Woody plants are sometimes damaged when female cicadas lay their eggs inside undeveloped tree shoots. Some trees, like the mesquite, sometimes lose branches when cicadas make slits in those branches to deposit their eggs.
If a tree is established, cicada egg-laying and feeding aren’t huge issues - just prune away any branches that start to show problems. Less-established trees may die or experience stunted growth after cicada interference, but that, too, is uncommon.
The good news? Because cicadas emerge so infrequently, they are not likely to cause damage that these woody plants can’t make up for with healthy growth in subsequent seasons.
What areas are susceptible to cicadas?
Cicadas do emerge from the ground beneath your lawn, but they won’t damage it. Though they make one-inch holes and three-inch “mud chimneys” in the dirt, that won’t harm the soil. In fact, dead cicadas can add nitrogen to the soil, and their holes provide aeration.
What’s more, cicadas also won’t damage your flowers or vegetables, as they aren’t woody plants. They are also more likely to feed and spawn in established woody areas, more so than in new developments with few trees.
How can I protect my trees from cicadas?
If you are concerned by how your planting and growing season will be affected by cicadas this spring, keep these few considerations in mind:
- Wait: If you haven't planted already, hold off planting young trees until cicada season ends in June. Then, you won't need to worry about a cicada choosing your immature tree and harming it by laying its eggs or feeding from it.
- Wrap: If you’re concerned about the health of a woody plant or have already planted saplings, you can prevent a cicada infestation by wrapping them in netting or plant bags. Cicadas cannot access these plants through these boundaries. Before wrapping, make sure that there are no bird nests in your tree!
- Avoid insecticide: Though cicadas can cause minor damage to some plants and trees, they are mostly harmless as far as insect infestations go - so there's really no need to spray. Insecticides are far more likely to harm the plants themselves, as well as beneficial bugs and other animals in the area.

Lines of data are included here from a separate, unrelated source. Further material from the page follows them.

compound, symmetry, method, remark, result
amorphous Ge52S48, -, ML-r2SCAN+rVV10, a learned potential made the glass, Young's modulus 37 GPa
amorphous Hf88Lu12 oxide, -, ML-r2SCAN+rVV10, a learned potential made the glass, density 9.5 g/cm³
HfPdF6, "P-1, #2", ML-PBEsol+U, -, electronic permittivity 2.6
Ti7H15NaO7V, "P21, #4", ML-r2SCAN+rVV10, -, estimated band gap 0.0 eV
NbMgLiO4, "P4322, #95", ML-r2SCANh, -, static dielectric constant 13
cubic CsCl(110)/hexagonal MoS2(0001) interface, -, ML-r2SCAN+rVV10 with HSE06 band edges, -, valence offset (film less substrate) -1.1 eV
WSr2BaN4(230) surface, "Pmn21, #31", ML-DFT-r2SCAN, -, ionization potential 2.2 eV
V3ScZr3MgN4(1-10) surface, "P-1, #2", ML-DFT-r2SCAN, -, surface energy 1.8 J/m2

orthorhombic TmCuAl₅O₁₀ in Ibam by ML-r²SCAN (remark: 4f moments left out) => log moment slope with log volume 0.03
orthorhombic Y₂Zn₅Ge in Cmcm by ML-r²SCAN => reflectance (650 nm) 54.5 %
monoclinic RaTiSiO₅ in C2/c by ML-r2SCAN with spin–orbit coupling => valence spin splitting coefficient α 0.0000 eV Å
monoclinic K₃Li₃ZnS₄ in Pc by ML-r²SCAN => bulk over shear modulus 1.74
orthorhombic CaCu₂HfO₄ in Pnnm, for T = 300 K by ML-r²SCAN => median speed (heat carriers) 2.62 km/s
monoclinic Cu₂SiSe₃ in P2₁/c by ML-r2SCAN+rVV10 => gap slope with pressure 62 meV/GPa
Ca2ZnGe3 in P63/mmc by ML-r²SCAN => permittivity at 633 nm (ε2) 22.6
cubic Ba₂SbMoO₆ in Fm3̄m by ML-HSE => volume 13.9 Å³/atom
tetragonal B₄Pd₂O in I4/mmm by ML-r²SCAN => elastic constant (C33) 325 GPa
tetragonal LiRhGe₄ in I4/mcm by ML-r2SCAN+rVV10 => interband ε2 (1.5 eV) 31.4
tetragonal RbMgBi in P4/nmm, for T = 300 K by ML-r2SCAN+rVV10 => lattice thermal conductivity in 100 nm grains 1.82 W/(m K)
orthorhombic ScCo₁₉Sb₂Mo₁₂ in Pmmn by ML-r²SCAN => permittivity at 633 nm (ε2) 34.8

Learned estimates of DFT results for materials that may not exist (not calculations):

With ML-r²SCAN, we obtain for Pb0.4Nb0.34Hf0.26O1.77 glass (remark: a learned potential made the glass) a static dielectric constant of 21.8.
Calculations on amorphous N52H20B17Ta11 at 2.367 g/cm³ with ML-r²SCAN (remark: a learned potential made the glass) yield a static dielectric constant of 10.0.
Calculations on BLaOxNy glass (B:La = 83:17, O:N = 81:19) with ML-r²SCAN (remark: a learned potential made the glass) yield a static dielectric constant of 8.0.
Calculations on SiBOxNy glass (Si:B = 89:11, O:N = 48:52) with ML-r²SCAN (remark: a learned potential made the glass) yield a static dielectric constant of 5.98.
With ML-r²SCAN, we obtain for Te0.58Si0.22Pb0.2O1.8 glass (remark: a learned potential made the glass) a static dielectric constant of 17.2.
Calculations on Hf0.61Zr0.28Nb0.06Si0.05O2.03 glass with ML-r²SCAN (remark: a learned potential made the glass) yield a static dielectric constant of 19.9.
With ML-r²SCAN, we obtain for Al0.6Nb0.4O1.9 glass (remark: a learned potential made the glass) a static dielectric constant of 13.7.
Calculations on Ge0.04Se0.44S0.52 glass with ML-r²SCAN (remark: a learned potential made the glass) yield a static dielectric constant of 5.92.
With ML-r²SCAN, we obtain for amorphous In72Ga12Zn10Al6 oxide (remark: a learned potential made the glass) a static dielectric constant of 15.0.
Calculations on Ge0.08As0.46Se0.31S0.15 glass with ML-r²SCAN (remark: a learned potential made the glass) yield a static dielectric constant of 10.4.
Calculations on glassy Y2O3-Nb2O5-TeO2 (molar ratio 39:23.6:37.4) with ML-r²SCAN (remark: a learned potential made the glass) yield a static dielectric constant of 19.8.
With ML-r²SCAN, we obtain for Si0.58B0.2Ca0.14Al0.08O1.72 glass (remark: a learned potential made the glass) a static dielectric constant of 5.24.
With ML-r²SCAN, we obtain for amorphous B57N17Si18O8 at 2.915 g/cm³ (remark: a learned potential made the glass) a static dielectric constant of 15.9.
Calculations on As0.12Sb0.38Se0.5 glass with ML-r²SCAN (remark: a learned potential made the glass) yield a static dielectric constant of 26.1.
With ML-r²SCAN, we obtain for amorphous Sb25S57Se18 (remark: a learned potential made the glass) a static dielectric constant of 15.0.
With ML-r²SCAN, we obtain for Ga0.34Si0.14Se0.14S0.38 glass (remark: a learned potential made the glass) a static dielectric constant of 11.1.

| Formula | Theory | Remark | Static k value |
|---|---|---|---|
| amorphous Ti19Ba50Se31 | ML-r²SCAN | a learned potential made the glass | 16.2 |
| amorphous Te0.48Ge0.45La0.07O1.965 | ML-r²SCAN | a learned potential made the glass | 13.8 |
| amorphous Si0.53Zr0.47O2 | ML-r²SCAN | a learned potential made the glass | 9.9 |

- Provide extra care: Young or already-struggling trees are much more likely to recover from the effects of cicadas if they’re well taken care of. That means mulching around their roots and watering more frequently if they’re not getting at least an inch of rainwater per week.
Brood X: The bottom line
Despite some anxiety about the impending emergence of Brood X, these large insects are fairly harmless to most of your landscaping. Still, newly-planted trees are cicadas’ favorite snacks and egg-laying spots, so to ensure your peace of mind, you may want to take a few precautions - especially with new plants.
If you can’t hold off planting young saplings, you can protect them with netting or plant bags, along with enough water and mulch to help them thrive. You don’t need insecticides, since these bugs are largely harmless and you want to avoid negatively impacting other plants and animals in the area!
Though cicadas’ chirping may get on your nerves this spring, you’re likely to have worse nuisances in your garden than these guys. The best thing to do? Just wait it out.